The command make clean will remove every file associated with the simulations studies; this represents a clean build. Beware, though, that some simulations can take days to complete even on a supercomputer, so don’t make clean without careful consideration. The command make mostlyclean will clean up many of the files associated with the project but does not remove files generated from extensive simulations studies.
make will automatically update all files that are out of date, based on the timestamps of the files in question. All dependencies are tracked in Makefile.
If the project is clean, running make may not create all simulations since the files that would contain the results of plots don’t exist, causing make to decide that they don’t need to be updated. The command make init will create dummy versions of some of these files, which will certainly have newer time stamps than their dependencies. (These are three dummy PDF files that aren’t even binary files; beware that this will overwrite those files if they already exist.) Running make immediately after make init should rebuild the project.
Since the simulations take a long time to perform with the full sample sizes, the command make small will do the same as make but with much fewer replications (by default, 20 replications per simulation). This is good for testing to see if a setup works.
A number of parameters are defined in make variables defined at the beginning of Makefile, and these variables can be overridden in the command line. For example, make LEVEL=0.01 will remake the project but with the tests involved in the power simulations using a significance level of 0.01 rather than 0.05 (this will remake the simulations only if the relevant files, specifically the CSV metadata files, are out of date). make small SMALLREPLICATIONS=50 is like make small but performs 50 replications rather than the default 20. See Makefile for all variables used.

We once used the R package packrat to manage package dependencies but unfortunately this would not work with critical systems for performing the simulations.

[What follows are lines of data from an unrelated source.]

formula & space group & case & method & remark & result \\
\hline
tetragonal SrLa$_2$S$_2$F$_4$ & I4/mmm & valence-band holes & HSE06 + spin-orbit coupling & - & highest power factor over relaxation time (300 K) 8.9 ×10¹⁰ W/(m K² s); highest power factor over relaxation time (600 K) 20 ×10¹⁰ W/(m K² s); highest power factor over relaxation time (900 K) 42 ×10¹⁰ W/(m K² s) \\
pekovite (SrSi$_2$B$_2$O$_8$) & - & valence-band holes & HSE06 + spin-orbit coupling & The holes are so heavy that they may hop rather than move in bands, which the calculation assumes & highest power factor over relaxation time (300 K) 5.9 ×10¹⁰ W/(m K² s); highest power factor over relaxation time (600 K) 7.9 ×10¹⁰ W/(m K² s); highest power factor over relaxation time (900 K) 8.5 ×10¹⁰ W/(m K² s) \\
tetragonal BaSr$_2$AsN & P4/mmm & electron transport & r2SCAN + spin-orbit coupling & The undoped crystal's own electrons and holes change the coefficient by 10 μV/K or more up to 10¹⁸ per cm³ at 300 K, up to 10¹⁹ at 600 K and up to 10²⁰ at 900 K, and the second set's often at heavier doping and lower temperature too. Those values hang on the gap, and on giving electrons and holes the same relaxation time. r2SCAN usually makes a gap too narrow. HSE06 gives these bands a gap of 0.50 eV & highest power factor over relaxation time (300 K) 4.5 ×10¹⁰ W/(m K² s); highest power factor over relaxation time (600 K) 13 ×10¹⁰ W/(m K² s); highest power factor over relaxation time (900 K) 24 ×10¹⁰ W/(m K² s) \\
orthorhombic AuAsTe & Pca2$_1$ & electron transport & r2SCAN + spin-orbit coupling & The undoped crystal's own electrons and holes change the coefficient by 10 μV/K or more up to 10¹⁸ per cm³ at 600 K and up to 10¹⁹ at 900 K, and the second set's often at heavier doping and lower temperature too. Those values hang on the gap, and on giving electrons and holes the same relaxation time. r2SCAN usually makes a gap too narrow. HSE06 gives these bands a gap of 0.72 eV & highest power factor over relaxation time (with a coefficient of at least 100 microvolt per K, 300 K) 6.4 ×10¹⁰ W/(m K² s); highest power factor over relaxation time (with a coefficient of at least 100 microvolt per K, 600 K) 36 ×10¹⁰ W/(m K² s) \\
primitive-mixed CuAu Cu$_2$ZnSnS$_4$ & - & valence-band holes & r2SCAN + spin-orbit coupling & The undoped crystal's own electrons and holes change the coefficient by 10 μV/K or more up to 10¹⁸ per cm³ at 300 K, up to 10²⁰ at 600 K and up to 10²⁰ at 900 K, and the second set's often at heavier doping and lower temperature too. Those values, of which some even have their sign reversed, hang on the gap, and on giving electrons and holes the same relaxation time. r2SCAN usually makes a gap too narrow. HSE06 gives these bands a gap of 0.98 eV & highest power factor over relaxation time (300 K) 14 ×10¹⁰ W/(m K² s); highest power factor over relaxation time (600 K) 44 ×10¹⁰ W/(m K² s); highest power factor over relaxation time (900 K) 72 ×10¹⁰ W/(m K² s) \\
Pb3TiO5 & P21 & holes & r2SCAN + spin-orbit coupling & - & highest power factor over relaxation time (300 K) 4.5 ×10¹⁰ W/(m K² s); highest power factor over relaxation time (600 K) 10 ×10¹⁰ W/(m K² s); highest power factor over relaxation time (900 K) 13 ×10¹⁰ W/(m K² s) \\
monoclinic Bi$_2$O$_3$ & P2$_1$/c & electron transport & r2SCAN + spin-orbit coupling & - & highest power factor over relaxation time (300 K) 8.2 ×10¹⁰ W/(m K² s); highest power factor over relaxation time (600 K) 13 ×10¹⁰ W/(m K² s); highest power factor over relaxation time (900 K) 16 ×10¹⁰ W/(m K² s) \\
KSn2Cl5 & I4/mcm & electrons & HSE06 + spin-orbit coupling & - & highest power factor over relaxation time (300 K) 15 ×10¹⁰ W/(m K² s); highest power factor over relaxation time (600 K) 34 ×10¹⁰ W/(m K² s); highest power factor over relaxation time (900 K) 51 ×10¹⁰ W/(m K² s) \\
half-Heusler HfIrSb & F$\bar{4}$3m & electron transport & HSE06 + spin-orbit coupling & - & highest power factor over relaxation time (with a coefficient of at least 100 microvolt per K, 300 K) 1.9 ×10¹⁰ W/(m K² s) \\
tetragonal HfZr$_2$Pd$_4$Sb$_4$ & I$\bar{4}$2m & electron transport & r2SCAN + spin-orbit coupling & The undoped crystal's own electrons and holes change the coefficient by 10 μV/K or more up to 10¹⁸ per cm³ at 600 K and up to 10¹⁹ at 900 K, and the second set's often at heavier doping and lower temperature too. Those values hang on the gap, and on giving electrons and holes the same relaxation time. HSE06 gives these bands a gap of 0.77 eV & highest power factor over relaxation time (with a coefficient of at least 100 microvolt per K, 300 K) 12 ×10¹⁰ W/(m K² s) \\
orthorhombic PN$_2$H & P2$_1$2$_1$2$_1$ & valence-band holes & HSE06 + spin-orbit coupling & - & highest power factor over relaxation time (300 K) 5.0 ×10¹⁰ W/(m K² s); highest power factor over relaxation time (600 K) 13 ×10¹⁰ W/(m K² s); highest power factor over relaxation time (900 K) 22 ×10¹⁰ W/(m K² s) \\
tetragonal HgBeS$_2$ & I$\bar{4}$2d & valence-band holes & HSE06 + spin-orbit coupling & - & highest power factor over relaxation time (300 K) 16 ×10¹⁰ W/(m K² s); highest power factor over relaxation time (600 K) 44 ×10¹⁰ W/(m K² s); highest power factor over relaxation time (900 K) 63 ×10¹⁰ W/(m K² s) \\
hexagonal SrZrSi$_3$O$_9$ & P$\bar{6}$c2 & valence-band holes & r2SCAN + spin-orbit coupling & - & highest power factor over relaxation time (300 K) 13 ×10¹⁰ W/(m K² s); highest power factor over relaxation time (600 K) 24 ×10¹⁰ W/(m K² s); highest power factor over relaxation time (900 K) 28 ×10¹⁰ W/(m K² s) \\
orthorhombic TmPdAs & Pnma & electron transport & r2SCAN + spin-orbit coupling & The undoped crystal's own electrons and holes change the coefficient by 10 μV/K or more up to 10¹⁹ per cm³ at 300 K, up to 10²⁰ at 600 K and up to 10²⁰ at 900 K, and the second set's often at heavier doping and lower temperature too. Those values hang on the gap, and on giving electrons and holes the same relaxation time. r2SCAN usually makes a gap too narrow. In the DFT code and without spin-orbit coupling, HSE06 gives these bands no gap & highest power factor over relaxation time (with a coefficient of at least 100 microvolt per K, 300 K) 14 ×10¹⁰ W/(m K² s) \\
HgSnS & P3m1 & electrons & HSE06 + spin-orbit coupling & - & highest power factor over relaxation time (with a coefficient of at least 100 microvolt per K, 600 K) 35 ×10¹⁰ W/(m K² s) \\
Ga4SiO8 & C2/m & electrons & HSE06 + spin-orbit coupling & - & highest power factor over relaxation time (300 K) 2.4 ×10¹⁰ W/(m K² s); highest power factor over relaxation time (600 K) 6.6 ×10¹⁰ W/(m K² s); highest power factor over relaxation time (900 K) 12 ×10¹⁰ W/(m K² s) \\
rhombohedral ordered CdTe$_{0.25}$S$_{0.75}$ & R3m & electron transport & HSE06 + spin-orbit coupling & - & highest power factor over relaxation time (300 K) 1.5 ×10¹⁰ W/(m K² s); highest power factor over relaxation time (600 K) 4.2 ×10¹⁰ W/(m K² s); highest power factor over relaxation time (900 K) 7.5 ×10¹⁰ W/(m K² s) \\
monoclinic Ca$_3$Al$_2$P$_4$ & C2/c & electron transport & r2SCAN + spin-orbit coupling & - & highest power factor over relaxation time (with a coefficient of at least 100 microvolt per K, 300 K) 4.5 ×10¹⁰ W/(m K² s) \\
cubic Tl$_3$VS$_4$ & I$\bar{4}$3m & valence-band holes & HSE06 + spin-orbit coupling & - & highest power factor over relaxation time (300 K) 34 ×10¹⁰ W/(m K² s); highest power factor over relaxation time (600 K) 51 ×10¹⁰ W/(m K² s); highest power factor over relaxation time (900 K) 57 ×10¹⁰ W/(m K² s) \\
monoclinic Ag$_2$HgGeTe$_3$Se & Cm & electron transport & HSE06 + spin-orbit coupling & - & highest power factor over relaxation time (with a coefficient of at least 100 microvolt per K, 300 K) 2.1 ×10¹⁰ W/(m K² s); highest power factor over relaxation time (with a coefficient of at least 100 microvolt per K, 600 K) 14 ×10¹⁰ W/(m K² s) \\
BaMgS2 & Pmmn & holes & r2SCAN + spin-orbit coupling & - & highest power factor over relaxation time (300 K) 21 ×10¹⁰ W/(m K² s); highest power factor over relaxation time (600 K) 51 ×10¹⁰ W/(m K² s); highest power factor over relaxation time (900 K) 69 ×10¹⁰ W/(m K² s) \\
tetragonal AgCu$_2$PSe$_4$ & I$\bar{4}$2m & electron transport & r2SCAN + spin-orbit coupling & The undoped crystal's own electrons and holes change the coefficient by 10 μV/K or more up to 10¹⁹ per cm³ at 900 K, and the second set's often at heavier doping and lower temperature too. Those values hang on the gap, and on giving electrons and holes the same relaxation time. r2SCAN usually makes a gap too narrow. HSE06 gives these bands a gap of 1.22 eV & highest power factor over relaxation time (300 K) 4.4 ×10¹⁰ W/(m K² s); highest power factor over relaxation time (600 K) 16 ×10¹⁰ W/(m K² s); highest power factor over relaxation time (900 K) 28 ×10¹⁰ W/(m K² s) \\
monoclinic La$_2$ScRhO$_6$ & P2$_1$/c & valence-band holes & r2SCAN + spin-orbit coupling & The holes are so heavy that they may hop rather than move in bands, which the calculation assumes & highest power factor over relaxation time (300 K) 9.5 ×10¹⁰ W/(m K² s); highest power factor over relaxation time (600 K) 14 ×10¹⁰ W/(m K² s); highest power factor over relaxation time (900 K) 15 ×10¹⁰ W/(m K² s) \\
ScGaF6 & Fm-3m & electrons & r2SCAN + spin-orbit coupling & The electrons are so heavy that they may hop rather than move in bands, which the calculation assumes & highest power factor over relaxation time (300 K) 7.7 ×10¹⁰ W/(m K² s); highest power factor over relaxation time (600 K) 6.0 ×10¹⁰ W/(m K² s); highest power factor over relaxation time (900 K) 5.5 ×10¹⁰ W/(m K² s) \\
hexagonal Ti$_2$TlC & P6$_3$/mmc & valence-band holes & HSE06 + spin-orbit coupling & - & highest power factor over relaxation time (300 K) 2.5 ×10¹⁰ W/(m K² s); highest power factor over relaxation time (600 K) 9.9 ×10¹⁰ W/(m K² s); highest power factor over relaxation time (900 K) 19 ×10¹⁰ W/(m K² s) \\
cubic Ca$_2$NH & Fd$\bar{3}$m & valence-band holes & r2SCAN + spin-orbit coupling & The holes are so heavy that they may hop rather than move in bands, which the calculation assumes & highest power factor over relaxation time (300 K) 14 ×10¹⁰ W/(m K² s); highest power factor over relaxation time (600 K) 19 ×10¹⁰ W/(m K² s); highest power factor over relaxation time (900 K) 20 ×10¹⁰ W/(m K² s) \\
monoclinic Rb$_6$AlSb$_3$ & P2$_1$/m & electron transport & HSE06 + spin-orbit coupling & - & highest power factor over relaxation time (with a coefficient of at least 100 microvolt per K, 300 K) 1.9 ×10¹⁰ W/(m K² s); highest power factor over relaxation time (with a coefficient of at least 100 microvolt per K, 600 K) 6.0 ×10¹⁰ W/(m K² s) \\
tetragonal ordered AlSb$_{0.5}$P$_{0.5}$ & I$\bar{4}$2d & valence-band holes & r2SCAN + spin-orbit coupling & - & highest power factor over relaxation time (with a coefficient of at least 100 microvolt per K, 300 K) 11 ×10¹⁰ W/(m K² s) \\
monoclinic SbAs$_3$Se$_6$ & P2$_1$/m & electron transport & r2SCAN + spin-orbit coupling & The undoped crystal's own electrons and holes change the coefficient by 10 μV/K or more up to 10¹⁸ per cm³ at 600 K and up to 10¹⁹ at 900 K, and the second set's often at heavier doping and lower temperature too. Those values hang on the gap, and on giving electrons and holes the same relaxation time. r2SCAN usually makes a gap too narrow. HSE06 gives these bands a gap of 0.91 eV & highest power factor over relaxation time (300 K) 6.0 ×10¹⁰ W/(m K² s); highest power factor over relaxation time (600 K) 11 ×10¹⁰ W/(m K² s); highest power factor over relaxation time (900 K) 16 ×10¹⁰ W/(m K² s) \\
SnSiSe4 & P-42c & electrons & r2SCAN + spin-orbit coupling & The undoped crystal's own electrons and holes change the coefficient by 10 μV/K or more up to 10¹⁸ per cm³ at 900 K, and the second set's often at heavier doping and lower temperature too. Those values hang on the gap, and on giving electrons and holes the same relaxation time. r2SCAN usually makes a gap too narrow. HSE06 gives these bands a gap of 1.21 eV & highest power factor over relaxation time (300 K) 2.6 ×10¹⁰ W/(m K² s); highest power factor over relaxation time (600 K) 8.8 ×10¹⁰ W/(m K² s); highest power factor over relaxation time (900 K) 17 ×10¹⁰ W/(m K² s) \\
CH4CsN3 & Pnma & holes & r2SCAN + spin-orbit coupling & - & highest power factor over relaxation time (300 K) 9.2 ×10¹⁰ W/(m K² s); highest power factor over relaxation time (600 K) 16 ×10¹⁰ W/(m K² s); highest power factor over relaxation time (900 K) 18 ×10¹⁰ W/(m K² s) \\
CsAuSe3 & C2/c & holes & HSE06 + spin-orbit coupling & - & highest power factor over relaxation time (with a coefficient of at least 100 microvolt per K, 300 K) 6.0 ×10¹⁰ W/(m K² s) \\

harmonic transition-state theory on r2SCAN+rVV10//rev-vdW-DF2 run on cyclo[CH(SiI)CHCHCHCH]* ⟶ (Cp)* + SiI* on NbSi2(10-12) with Si termination (remark: the same calculation in rev-vdW-DF2 missed its lab check on barriers; the barrier may be too low, as DFT didn't follow the whole path) finished: log10 of the forward rate constant in s⁻¹ (200 °C) = 7.6, log10 of the forward rate constant in s⁻¹ (300 °C) = 8.7, log10 of the forward rate constant in s⁻¹ (400 °C) = 9.6
HSE06 on r2SCAN geometries run on amorphous In-Ga-Zn-O (In:Ga:Zn = 2:1:1), O atom (bonded to 2 In and 1 Ga at 1.89 to 2.11 Å), defect-free, quenched sample 6 (remark: such values missed their lab check; a learned potential made the glass) finished: quadrupole coupling C_Q of ¹⁷O = 4.22 MHz
r²SCAN run on the (501)[010] symmetric tilt grain boundary in C11b WSi2 finished: shortest Si-Si distance = 2.26 Å, shortest Si-W distance = 2.50 Å, shortest W-W distance = 2.87 Å
transition-state theory on rev-vdW-DF2//r2SCAN+rVV10 run on amorphous MoO3 with 4.1 OH per nm² (a model of molybdenum's native oxide), (dimethylamino)trimethylsilane adsorbed, 1.46 nm² cell (remark: not checked against measurements; a lower, reacted state exists; an electron probably moves on adsorption; one patch of a glass that a learned potential made; the adsorbed molecule is an ion) finished: Arrhenius activation energy of molecular desorption (250 °C) = 0.71 eV, log10 of the rate constant of molecular desorption in s⁻¹ (150 °C) = 9.1, log10 of the rate constant of molecular desorption in s⁻¹ (250 °C) = 10.8, log10 of the rate constant of molecular desorption in s⁻¹ (350 °C) = 11.8, log10 of the rate constant of molecular desorption in s⁻¹ (450 °C) = 12.6
optB88-vdW//rev-vdW-DF2 run on surface-bound N atom on Si-terminated CoSi2(111) (remark: the same calculation in rev-vdW-DF2 missed its lab check; the surface itself rearranges) finished: formation energy (against NH3(g) and H2(g)) = 1.15 eV
B2GP-PLYP-D3(BJ)//ωB97X-D3(BJ) run on gas-phase ion-pair formation e⁻ + Rh(thd) → Rh⁺ + thd⁻ + e⁻, thd: 2,2,6,6-tetramethyl-3,5-heptanedionato (remark: not checked against measurements; a ground state's spin is unsure; an atom's spin-orbit lowering may be too small) finished: thermochemical threshold energy at 0 K = 7.92 eV
harmonic transition-state theory on rev-vdW-DF2 run on AlFI* → AlF* + I* on Al/Ir-terminated IrAl(110) (remark: this method missed its lab check on barriers; DFT didn't follow the whole path) finished: log10 of the forward rate constant in s⁻¹ (200 °C) = 10.6, log10 of the forward rate constant in s⁻¹ (300 °C) = 10.9, log10 of the forward rate constant in s⁻¹ (400 °C) = 11.1, log10 of the backward rate constant in s⁻¹ (300 °C, per site at unit coverages) = 6.7
transition-state theory on ωB97M(2)//PBE0-D3(BJ) run on gas-phase reaction Ag(OMe) → AgH + HCHO (remark: not checked against measurements) finished: log10 of the high-pressure rate constant in s⁻¹ (200 °C) = 0.5, log10 of the high-pressure rate constant in s⁻¹ (300 °C) = 2.7, log10 of the high-pressure rate constant in s⁻¹ (400 °C) = 4.4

There’s also no tracking of system dependencies. We tracked the packages we needed in the file exec/GetPackages.R, which can be executed from the command line using either the command Rscript exec/GetPackages.R or exec/GetPackages.R directly (depending on whether the file is marked as executable). If executed, R will attempt to download and install all project dependencies we are aware of. As for system dependencies, a sufficiently recent version of R and Rscript are needed, and LaTeX with the tikz package should be available and accessible to the tikzDevice package. Additionally, CPAT itself should be installed; the scripts in exec/ not only use CPAT but use private CPAT functions (accessed via :::). If the source has been uncompressed, running the R command devtools::install() to install the package should be sufficient.

We do not guarantee that once the simulations are run with make the result will be a valid R package (let alone CRAN-compliant), but we have never had issues yet running simulations then using devtools::install() in the base directory of the source of the package to install CPAT.

Planned Future Features

Currently, Andrews.test() only works for late changes, but Andrews’ paper allows for tests for instability in both the beginning and middle of the sample. Andrews.test() should support these types of tests.
We could include more tests, including those mentioned in the paper by Aue and Horváth (2013) and Horváth and Rice (2014).

Curtis Grant Miller